The contract between the two sides is the event. Keep events as immutable, named facts in the past tense (PaymentCaptured, not CapturePayment), versioned, and free of any read-model concerns. A projection failing or being added must never require touching the write side.

2. Choose read stores: relational, document, search, and materialized views

There is no single correct read store. Match the store to the query.

A useful pattern for relational read models is to lean on native materialized views for the aggregation-heavy ones rather than hand-maintaining counters in projection code:

CREATE MATERIALIZED VIEW order_daily_totals AS
SELECT
  date_trunc('day', placed_at) AS day,
  region,
  count(*)                     AS order_count,
  sum(total_cents)             AS gross_cents
FROM order_summary
GROUP BY 1, 2
WITH NO DATA;

CREATE UNIQUE INDEX ON order_daily_totals (day, region);

-- Refreshed concurrently so reads are not blocked during recompute
REFRESH MATERIALIZED VIEW CONCURRENTLY order_daily_totals;

REFRESH ... CONCURRENTLY requires a unique index on the view and does not lock out readers, which matters when a dashboard hits it continuously. The tradeoff is that the refresh itself is heavier than an incremental update, so reserve it for roll-ups, not row-level projections.

3. Build projection workers that consume the event log reliably

A projection worker is a long-running consumer that reads events in order and applies them to a read store. The non-negotiable properties are: it processes events in order per stream, it is idempotent, and it records its position so it can resume after a crash.

Here is the shape of a worker consuming from EventStoreDB and writing to Postgres. Note the position is committed in the same transaction as the read-model write - this is what makes the update effectively exactly-once even though delivery is at-least-once.

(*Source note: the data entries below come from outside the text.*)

Relaxed structures: amorphous Sb42Ge28Se30

A learned potential made each cell by melting and quenching, and DFT then relaxed it at 0 K.

A cell of the glass, with its volume free (28 Ge, 42 Sb and 30 Se atoms), relaxed in r2SCAN+rVV10:
100
Lattice="14.259 0 0 0 14.259 0 0 0 14.259" pbc="T T T"
Sb 13.959 13.105 0.209
Ge 3.307 6.694 0.278
Sb 11.119 9.256 0.337
Sb 5.423 8.693 0.407
Se 13.269 2.125 0.521
Sb 5.358 0.618 0.592
Sb 8.584 5.653 0.595
Sb 7.803 11.625 0.617
Sb 10.523 12.679 0.554
Sb 0.74 8.116 1.539
Sb 2.811 10.795 1.523
Sb 0.642 3.964 1.729
Se 13.213 6.011 1.689
Ge 6.054 5.131 1.765
Sb 8.99 2.587 2.27
Sb 9.762 7.63 2.28
Se 12.929 9.484 2.412
Sb 7.564 9.465 2.469
Ge 1.069 12.565 2.576
Sb 6.532 13.269 2.632
Sb 2.531 0.516 3.076
Sb 6.206 2.97 3.249
Sb 5.236 7.313 3.237
Ge 10.445 13.086 3.2
Sb 3.04 5.459 3.32
Ge 8.595 0.334 3.66
Se 12.323 0.155 3.951
Sb 4.263 10.603 3.962
Ge 1.424 7.458 4.055
Se 10.415 10.879 4.205
Sb 13.654 3.587 4.29
Sb 10.316 4.392 4.459
Sb 13.894 11.279 4.505
Sb 4.371 13.41 4.845
Ge 7.648 4.561 4.929
Se 7.161 6.904 4.976
Sb 1.432 1.869 5.414
Ge 14.126 6.035 5.371
Sb 1.985 9.679 5.498
Sb 3.505 3.904 5.723
Se 7.071 11.153 5.817
Ge 12.132 7.532 5.884
Ge 8.584 0.817 6.047
Ge 12.014 14.099 6.332
Ge 9.324 11.205 6.354
Ge 10.096 2.747 6.51
Se 6.372 1.45 6.704
Se 13.769 12.647 6.946
Ge 1.782 5.589 6.951
Ge 5.529 9.518 7.04
Se 2.866 12.723 7.113
Ge 6.982 3.761 7.173
Ge 9.865 13.394 7.287
Se 12.233 2 7.374
Se 13.74 8.766 7.437
Se 11.439 6.034 7.799
Sb 3.175 7.78 7.826
Se 10.297 9.71 7.922
Se 5.307 5.201 8.131
Sb 8.951 7.512 8.147
Ge 4.599 11.503 8.383
Se 8.96 3.623 8.46
Sb 1.523 0.344 8.566
Se 3.529 1.977 8.919
Se 0.875 4.447 8.878
Sb 6.49 13.351 8.946
Se 6.745 9.067 9.22
Sb 13.366 7.077 9.347
Ge 5.329 7.099 9.786
Sb 9.83 14.189 9.901
Sb 1.74 8.903 10.118
Ge 3.303 11.099 10.43
Sb 13.652 11.66 10.645
Sb 4.728 0.536 10.68
Ge 9.763 7.374 10.71
Se 13.545 1.776 10.771
Sb 2.662 4.532 10.833
Ge 1.72 12.97 10.753
Se 10.344 5.06 11.024
Se 11.826 8.624 10.96
Se 9.398 11.881 11.083
Se 6.869 5.877 11.228
Ge 7.103 12.582 11.442
Se 6.567 2.169 11.528
Sb 12.174 13.967 11.616
Sb 3.39 7.289 11.743
Sb 5.225 10.848 12.329
Se 8.806 8.79 12.425
Se 0.69 4.83 12.542
Ge 0.293 2.489 12.806
Ge 7.278 0.356 12.981
Se 14.101 10.813 13.128
Ge 1.995 13.64 13.127
Se 2.508 1.729 13.206
Ge 7.177 7.199 13.192
Sb 12.705 7.255 13.311
Sb 11.069 4.87 13.445
Sb 9.708 1.08 13.901
Se 4.679 4.697 14.132
Ge 4.056 12.564 14.099

A cell of the glass, with its volume free (28 Ge, 42 Sb and 30 Se atoms), relaxed in r2SCAN+rVV10:
100
Lattice="14.2328 0 0 0 14.2328 0 0 0 14.2328" pbc="T T T"
Se 8.994 9.145 0.065
Se 9.22 13.261 0.134
Se 5.168 13.334 0.444
Se 1.847 2.555 0.475
Se 13.171 11.117 0.642
Sb 7.929 4.554 0.75
Ge 5.489 10.999 0.764
Ge 13.562 13.478 0.809
Ge 5.556 7.545 1.288
Sb 5.036 4.906 1.41
Ge 10.908 1.944 1.497
Sb 3.534 9.358 1.59
Sb 2.086 4.825 1.783
Sb 8.252 1.917 1.897
Sb 10.86 6.003 1.94
Sb 13.219 7.741 1.962
Ge 9.483 11.936 2.298
Se 1.301 13.274 2.303
Se 11.877 14.136 2.398
Ge 2.165 1.319 2.492
Ge 7.178 10.882 2.589
Sb 12.433 3.748 2.739
Se 4.496 1.139 2.974
Sb 7.348 8.286 3.118
Sb 11.274 9.456 3.159
Ge 5.42 4.572 4.054
Se 8.927 13.432 4.226
Se 0.902 2.122 4.287
Se 5.636 11.704 4.28
Ge 8.552 2.7 4.43
Sb 10.07 7.199 4.506
Sb 0.171 6.931 4.558
Ge 0.227 13.852 4.607
Se 7.68 4.944 4.782
Se 4.201 6.521 4.768
Sb 1.279 9.585 4.836
Sb 12.943 10.907 4.997
Sb 4.468 2.313 5.284
Sb 11.091 2.876 5.338
Ge 6.016 8.011 5.469
Se 2.378 12.973 5.516
Sb 11.181 14.068 5.531
Sb 7.016 1.195 6.023
Sb 1.859 5.031 6.196
Sb 12.237 6.881 6.422
Se 8.907 9.983 6.359
Sb 7.188 11.943 6.368
Se 4.193 9.165 6.629
Ge 2.666 0.705 6.811
Ge 8.102 7.749 7.034
Se 14.025 3.678 7.146
Sb 12.374 9.567 7.476
Se 13.46 0.072 7.583
Sb 5.685 4.834 7.629
Sb 1.069 9.495 7.728
Se 9.79 13.877 7.799
Ge 7.508 2.918 8.025
Sb 9.959 3.992 8.134
Ge 1.481 6.864 8.201
Se 4.417 13.951 8.198
Ge 0.883 1.778 8.436
Sb 5.317 10.649 8.367
Se 3.771 3.519 8.878
Se 6.978 8.694 9.107
Ge 11.677 0.172 9.193
Sb 13.404 5.869 9.275
Ge 4.719 1.481 9.747
Ge 5.785 6.612 9.657
Sb 10.008 6.462 9.762
Ge 11.331 2.499 9.929
Se 7.077 1.621 9.973
Se 1.278 13.13 10.005
Sb 3.188 6.917 10.314
Sb 13.952 11.162 10.588
Sb 13.794 3.341 10.809
Se 10.321 9.281 10.794
Se 13.907 7.718 11.149
Sb 7.469 11.941 11.129
Sb 3.366 9.724 11.188
Ge 3.315 12.792 11.343
Sb 7.644 5.976 11.459
Sb 11.798 12.919 11.476
Se 3.688 1.066 11.8
Se 9.842 2.113 11.834
Ge 2.63 4.665 11.836
Sb 5.92 10.058 12.492
Sb 13.755 0.503 12.637
Ge 6.889 3.535 12.611
Ge 9.667 11.04 12.601
Sb 10.58 5.73 12.679
Sb 11.806 8.315 12.68
Se 4.828 5.124 12.872
Sb 7.077 14.076 13.111
Ge 0.624 10.749 13.159
Ge 11.644 1.994 13.405
Sb 12.942 4.3 13.404
Ge 7.128 7.866 13.46
Ge 2.241 8.859 13.541
Se 2.197 12.5 13.542
Sb 1.219 6.322 13.65

A cell of the glass, with its volume free (28 Ge, 42 Sb and 30 Se atoms), relaxed in r2SCAN+rVV10:
100
Lattice="14.1782 0 0 0 14.1782 0 0 0 14.1782" pbc="T T T"
Ge 4.964 11.466 0.003
Sb 4.537 3.608 0.084
Sb 9.176 7.341 0.169
Sb 13.547 1.091 0.513
Se 1.029 10.209 0.678
Sb 11.697 13.039 0.818
Sb 11.858 7.211 1.123
Sb 8.69 10.014 1.109
Sb 6.017 1.419 1.305
Ge 9.38 0.253 1.362
Se 2.451 3.556 1.674
Sb 9.704 3.172 1.853
Sb 6.29 5.142 1.888
Se 4 0.246 2.398
Se 5.162 11.357 2.428
Sb 6.368 9.031 2.469
Se 13.566 4.292 2.552
Sb 3.035 8.441 2.699
Ge 13.311 1.955 3.033
Sb 7.587 13.218 3.015
Sb 0.985 12.729 3.135
Se 0.635 7.388 3.166
Sb 11.254 5.328 3.265
Se 11.998 9.904 3.262
Ge 2.974 2.081 3.523
Se 6.725 2.96 3.453
Sb 12.258 12.507 3.633
Sb 4.123 5.873 3.662
Sb 10.883 1.487 3.947
Se 8.58 6.895 3.934
Se 9.066 11.399 4.04
Ge 0.953 0.926 4.393
Ge 13.899 9.181 4.468
Se 3.357 9.61 5.035
Ge 1.362 10.925 5.063
Sb 1.182 4.826 5.207
Sb 7.198 8.935 5.347
Sb 4.501 3.076 5.513
Sb 7.929 0.53 5.667
Sb 7.831 5.072 5.676
Ge 5.638 6.737 5.712
Sb 5.1 0.314 6.325
Ge 11.464 2.782 6.277
Sb 12.636 5.237 6.283
Se 6.06 11.347 6.384
Ge 8.516 12.123 6.546
Se 13.055 8.426 6.589
Sb 1.798 7.153 6.847
Sb 10.731 10.075 6.776
Ge 1.018 1.127 6.875
Se 11.954 13.274 7.132
Ge 2.34 3.18 7.203
Sb 9.094 2.533 7.507
Sb 9.858 6.132 7.521
Ge 12.883 1.276 7.641
Se 4.239 6.423 7.622
Ge 8.749 8.517 7.729
Sb 0.697 11.329 7.662
Se 2.129 13.497 7.949
Sb 0.558 5.038 8.439
Ge 5.237 10.107 8.479
Se 2.663 9.935 8.692
Se 6.104 3.633 8.856
Sb 5.782 0.558 9.213
Se 8.662 13.132 9.16
Se 11.345 10.322 9.314
Ge 11.006 12.668 9.284
Ge 3.695 3.372 9.359
Ge 10.155 2.419 9.948
Ge 9.759 4.912 9.907
Se 13.192 7.159 10.033
Ge 12.475 1.526 10.089
Ge 8.13 8.935 10.129
Se 5.347 11.994 10.095
Sb 5.997 7.247 10.493
Se 3.703 1.323 10.596
Ge 7.357 4.934 10.627
Se 2.834 5.125 10.74
Ge 7.658 11.411 10.853
Se 13.474 3.488 10.953
Sb 14.127 11.655 11.091
Sb 8.031 1.562 11.373
Ge 11.308 6.298 11.352
Sb 2.863 8.709 11.524
Sb 11.943 13.51 11.616
Ge 0.309 7.823 11.969
Sb 10.172 8.64 11.968
Ge 1.51 3.599 12.246
Se 1.771 12.937 12.393
Se 7.637 3.785 12.792
Sb 6.774 9.856 13.135
Sb 8.483 13.482 13.147
Ge 2.669 10.89 13.205
Sb 13.167 9.82 13.315
Se 5.745 13.6 13.259
Se 0.449 5.752 13.378
Sb 5.915 7.118 13.433
Ge 12.224 5.269 13.49
Sb 11.379 2.706 13.712
Se 3.37 7.305 13.746

A cell of the glass, with its volume free (28 Ge, 42 Sb and 30 Se atoms), relaxed in r2SCAN+rVV10:
100
Lattice="14.1937 0 0 0 14.1937 0 0 0 14.1937" pbc="T T T"
Sb 5.655 1.427 0.187
Ge 12.475 1.819 0.182
Sb 3.179 6.646 0.21
Sb 10.481 8.112 0.246
Sb 9.139 10.704 0.232
Se 7.077 13.405 0.249
Se 7.216 5.918 0.387
Sb 13.288 5.389 0.888
Sb 0.809 1.598 1.104
Se 2.953 9.904 1.114
Sb 12.77 9.795 1.151
Sb 5.599 7.747 1.427
Sb 11.173 3.558 1.715
Sb 1.378 11.824 1.897
Se 7.227 2.59 2.012
Ge 12.169 12.58 2.035
Sb 6.097 11.93 2.207
Sb 1.216 4.218 2.397
Ge 13.353 7.527 2.609
Sb 8.993 0.433 2.696
Se 3.774 1.321 2.719
Ge 9.765 7.299 2.78
Ge 3.672 13.1 2.841
Sb 13.902 0.194 3.383
Sb 8.429 5.101 3.622
Ge 5.991 6.252 3.64
Se 10.363 12.19 3.587
Ge 12.188 2.265 3.842
Se 4.347 4.567 3.841
Se 1.144 7.584 3.905
Se 8.588 9.038 3.936
Ge 5.644 2.36 4.028
Se 7.078 13.515 4.079
Se 11.675 6.834 4.179
Se 4.719 9.872 4.342
Ge 0.873 9.926 4.731
Sb 14.13 3.872 4.955
Sb 10.023 1.574 5.239
Se 3.222 12.834 5.232
Sb 1.591 1.556 5.505
Ge 5.493 7.904 5.476
Se 12.679 9.926 5.602
Ge 10.858 13.217 5.835
Se 8.936 5.745 6.11
Ge 9.117 8.149 6.092
Ge 4.956 11.421 6.158
Ge 13.229 12.172 6.505
Se 3.598 7.229 6.726
Sb 5.38 0.72 6.804
Ge 2.237 9.295 6.906
Sb 6.011 4.753 6.977
Se 7.035 8.977 7.084
Ge 6.844 12.756 7.249
Sb 3.423 3.224 7.285
Se 9.197 12.22 7.344
Sb 1.263 5.189 7.492
Sb 14.092 0.873 7.738
Sb 7.547 2.388 7.733
Sb 11.433 4.073 7.714
Sb 10.961 9.041 7.881
Sb 12.653 6.658 7.973
Se 3.835 10.657 8.1
Ge 13.869 3.353 8.654
Se 0.991 8.553 8.892
Se 12.624 11.767 8.965
Se 6.412 5.612 9.333
Sb 5.264 13.364 9.42
Se 1.663 14.043 9.373
Ge 6.84 8.14 9.521
Se 9.309 7.715 9.673
Sb 9.596 3.744 9.915
Ge 3.68 3.155 9.955
Sb 2.988 5.792 9.955
Ge 14.101 10.315 10.105
Sb 6.114 1.898 10.158
Sb 10.952 1.166 10.284
Ge 12.858 6.439 10.676
Se 7.228 10.949 10.88
Ge 0.166 3.207 11.041
Sb 2.136 1.48 11.344
Se 12.579 8.77 11.515
Se 3.406 10.066 11.555
Sb 9.869 11.399 11.64
Sb 0.912 5.594 11.938
Sb 4.683 7.324 11.902
Ge 12.256 2.66 12.087
Sb 11.021 5.048 12.094
Ge 1.185 10.65 12.246
Sb 8.47 7.065 12.281
Sb 9.272 14.177 12.333
Sb 7.552 2.787 12.496
Se 12.523 12.607 12.496
Ge 5.788 4.894 12.735
Sb 6.912 9.478 12.981
Ge 0.181 8.639 13.379
Sb 1.087 13.063 13.411
Se 3.752 13.289 13.402
Ge 4.451 10.979 13.622
Se 3.871 4.128 14.037
Ge 11.281 13.813 14.152

A cell of the glass, with its volume free (28 Ge, 42 Sb and 30 Se atoms), relaxed in r2SCAN+rVV10:
100
Lattice="14.3165 0 0 0 14.3165 0 0 0 14.3165" pbc="T T T"
Se 7.882 5.413 0.019
Se 4.265 6.951 0.362
Sb 13.119 9.73 0.36
Ge 9.033 7.408 0.592
Ge 10.264 0.69 0.69
Sb 2.761 11.363 0.658
Ge 4.637 4.549 0.807
Se 7.171 12.587 1.049
Sb 3.463 14.144 1.104
Se 7.395 9.001 1.224
Sb 12.371 13.307 1.166
Sb 1.252 8.499 1.337
Se 11.01 2.745 1.608
Sb 6.387 2.111 1.823
Ge 8.258 0.146 2.112
Ge 5.799 7.484 2.091
Sb 13.746 1.345 2.306
Sb 8.372 4.133 2.301
Se 10.65 6.823 2.271
Ge 11.764 8.97 2.537
Se 0.51 11.806 2.715
Sb 4.44 11.282 3.006
Ge 1.521 14.008 2.983
Sb 13.592 5.133 3.115
Se 9.789 10.209 3.234
Ge 3.933 4.808 3.257
Ge 6.336 5.534 3.455
Ge 0.577 7.411 3.717
Ge 4.526 8.719 3.743
Sb 11.19 12.454 4.051
Se 0.997 3.602 4.296
Ge 2.919 6.853 4.375
Sb 3.809 2.461 4.616
Ge 13.106 8.853 4.634
Sb 8.678 13.805 4.728
Sb 12.423 0.813 4.833
Sb 2.257 10.985 4.89
Sb 9.816 2.176 5.004
Ge 9.081 8.588 5.094
Sb 11.593 5.052 5.265
Se 6.153 1.615 5.513
Sb 7.72 6.218 5.577
Sb 2.371 13.85 5.578
Sb 13.317 11.319 5.685
Ge 5.649 9.178 5.918
Sb 5.288 13.371 5.896
Se 7.774 10.302 6.194
Sb 11.412 7.76 6.314
Sb 0.054 2.037 6.563
Ge 3.374 6.202 6.717
Se 4.147 10.776 6.912
Sb 3.004 3.535 7.186
Sb 13.302 4.563 7.492
Sb 5.772 7.075 7.521
Sb 11.409 10.65 7.748
Sb 9.427 1.919 7.94
Se 10.969 13.297 8.139
Se 1.666 7.111 8.171
Se 7.78 4.106 8.309
Sb 13.537 13.93 8.311
Ge 5.449 3.016 8.576
Ge 4.903 13.742 8.568
Se 1.145 10.917 8.744
Ge 11.576 3.206 8.986
Ge 8.707 7.739 8.971
Se 2.681 14.283 9.348
Sb 2.855 9.051 9.472
Sb 8.341 12.371 9.456
Se 6.372 0.995 9.619
Se 10.931 6.937 9.818
Ge 13.19 1.588 9.961
Se 5.643 11.805 9.96
Se 9.296 9.97 10.12
Sb 13.244 10.673 10.05
Sb 1.225 2.82 10.263
Se 4.635 4.147 10.582
Ge 10.532 4.739 10.641
Sb 13.88 7.857 10.718
Se 7.194 7.089 10.939
Sb 7.895 4.534 10.995
Se 14.125 4.644 11.383
Ge 3.301 0.224 11.681
Se 1.813 8.572 11.776
Ge 12.535 0.968 12.187
Ge 4.458 2.386 12.248
Ge 7.907 9.317 12.206
Ge 4.977 12.703 12.16
Sb 9.204 12.701 12.17
Sb 9.912 1.172 12.297
Sb 13.823 13.07 12.92
Se 10.82 4.258 12.984
Se 10.052 8.62 13.172
Se 4.594 10.614 13.154
Ge 6.972 13.657 13.23
Sb 6.904 2.038 13.345
Sb 12.821 7.176 13.386
Sb 1.428 0.773 13.507
Sb 13.194 3.268 13.486
Se 2.927 3.55 13.708
Se 0.837 6.345 14.282

A cell of the glass, with its volume free (28 Ge, 42 Sb and 30 Se atoms), relaxed in r2SCAN+rVV10:
100
Lattice="14.2203 0 0 0 14.2203 0 0 0 14.2203" pbc="T T T"
Ge 9.269 12.07 0.116
Ge 11.415 1.154 0.241
Se 10.588 8.548 0.375
Sb 4.132 0.84 0.526
Ge 7.371 5.027 0.545
Ge 9.076 0.308 0.747
Ge 1.068 7.329 0.719
Se 11.622 11.861 0.682
Sb 0.464 10.885 0.883
Se 10.871 4.784 1.158
Se 3.042 11.016 1.179
Sb 3.349 4.917 1.655
Se 7.726 7.084 1.901
Sb 3.502 7.804 1.861
Sb 13.507 1.357 1.972
Ge 10.335 6.97 2.336
Se 8.693 11.217 2.362
Sb 6.241 11.97 2.368
Se 13.474 7.177 2.494
Sb 7.306 0.789 2.736
Sb 8.131 3.635 2.763
Sb 13.452 4.294 2.785
Se 13.474 13.228 3.24
Sb 2.874 2.379 3.426
Se 10.834 1.913 3.746
Sb 5.761 5.032 3.747
Se 6.068 10.126 4.329
Se 2.993 14.12 4.464
Se 2.285 6.658 4.681
Ge 0.077 7.717 4.694
Se 14.199 10.063 4.701
Sb 9.175 0.136 4.876
Sb 3.524 10.281 4.888
Se 9.56 5.547 5.01
Ge 0.692 13.855 5.046
Sb 1.051 3.907 5.123
Se 10.002 9.217 5.059
Sb 11.61 3.887 5.201
Ge 4.622 3.25 5.288
Se 13.851 1.648 5.839
Sb 6.441 7.058 5.755
Sb 5.664 0.881 5.906
Ge 3.915 7.914 6.144
Se 8.029 2.149 6.161
Ge 10.643 7.314 6.301
Se 13.042 6.652 6.408
Sb 7.295 12.1 6.601
Se 11.61 12.212 6.846
Ge 9.681 10.796 6.859
Ge 13.484 10.723 6.961
Ge 0.932 12.492 7.1
Sb 3.45 11.69 7.451
Ge 4.176 3.982 7.678
Sb 6.51 5.29 8.027
Sb 9.516 3.421 8.223
Sb 4.053 1.313 8.299
Sb 1.034 1.989 8.251
Sb 6.595 9.507 8.321
Se 10.974 1.281 8.501
Sb 1.923 5.339 8.55
Ge 3.406 7.569 8.549
Se 10.156 7.434 8.646
Sb 13.909 8.926 8.862
Ge 9.218 9.606 8.999
Ge 2.335 9.733 8.977
Se 7.648 13.297 8.985
Se 0.288 13.775 9.002
Ge 12.818 2.591 9.329
Se 11.927 4.841 9.376
Sb 5.616 7.193 9.985
Se 7.971 2.905 10.19
Ge 5.127 13.965 10.264
Sb 6.622 11.412 10.6
Sb 13.496 11.045 10.739
Sb 11.069 12.674 10.75
Sb 2.37 2.077 11.098
Se 3.142 10.326 11.173
Ge 9.226 1.11 11.358
Sb 2.465 4.917 11.434
Ge 2.894 12.738 11.443
Ge 5.257 4.626 11.49
Se 13.207 2.044 11.615
Sb 13.046 5.888 11.651
Sb 9.251 10.637 11.746
Sb 5.086 1.783 12.116
Sb 12.043 8.643 12.209
Sb 8.369 5.734 12.315
Ge 11.006 2.557 12.483
Sb 0.575 8.99 12.913
Ge 10.859 4.973 12.973
Sb 0.576 12.979 13.11
Ge 12.141 13.404 13.147
Se 7.871 1.718 13.447
Se 4.639 7.764 13.676
Sb 8.138 8.356 13.709
Ge 3.983 12.555 13.741
Ge 5.064 5.387 13.869
Se 6.135 11.522 13.926
Sb 1.353 1.393 14.038
Sb 0.892 4.734 14.099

const sub = client.subscribeToAll({
  fromPosition: await loadCheckpoint(), // resume point
  filter: streamNameFilter({ prefixes: ["order-"] }),
});

for await (const resolved of sub) {
  const event = resolved.event;
  if (!event) continue;

  await db.tx(async (t) => {
    switch (event.type) {
      case "OrderPlaced":
        await t.none(
          `INSERT INTO order_summary (order_id, customer_id, total_cents, status, placed_at)
           VALUES ($1,$2,$3,'placed',$4)
           ON CONFLICT (order_id) DO NOTHING`,
          [event.data.orderId, event.data.customerId, event.data.totalCents, event.data.placedAt]
        );
        break;
      case "OrderShipped":
        await t.none(
          `UPDATE order_summary SET status='shipped', shipped_at=$2
           WHERE order_id=$1`,
          [event.data.orderId, event.data.shippedAt]
        );
        break;
    }
    // Checkpoint moves only if the read-model write committed.
    await t.none(
      `INSERT INTO projection_checkpoint (name, commit_pos, prepare_pos)
       VALUES ('order_summary', $1, $2)
       ON CONFLICT (name) DO UPDATE
         SET commit_pos = EXCLUDED.commit_pos,
             prepare_pos = EXCLUDED.prepare_pos`,
      [resolved.commitPosition?.toString(), resolved.preparePosition?.toString()]
    );
  });
}

The ON CONFLICT DO NOTHING on insert and the position-in-the-same-transaction are the two load-bearing details. Drop either and you get duplicate rows or skipped events after the first crash. One projection equals one worker process (or one consumer-group partition) so that ordering is never violated by concurrent applies to the same stream.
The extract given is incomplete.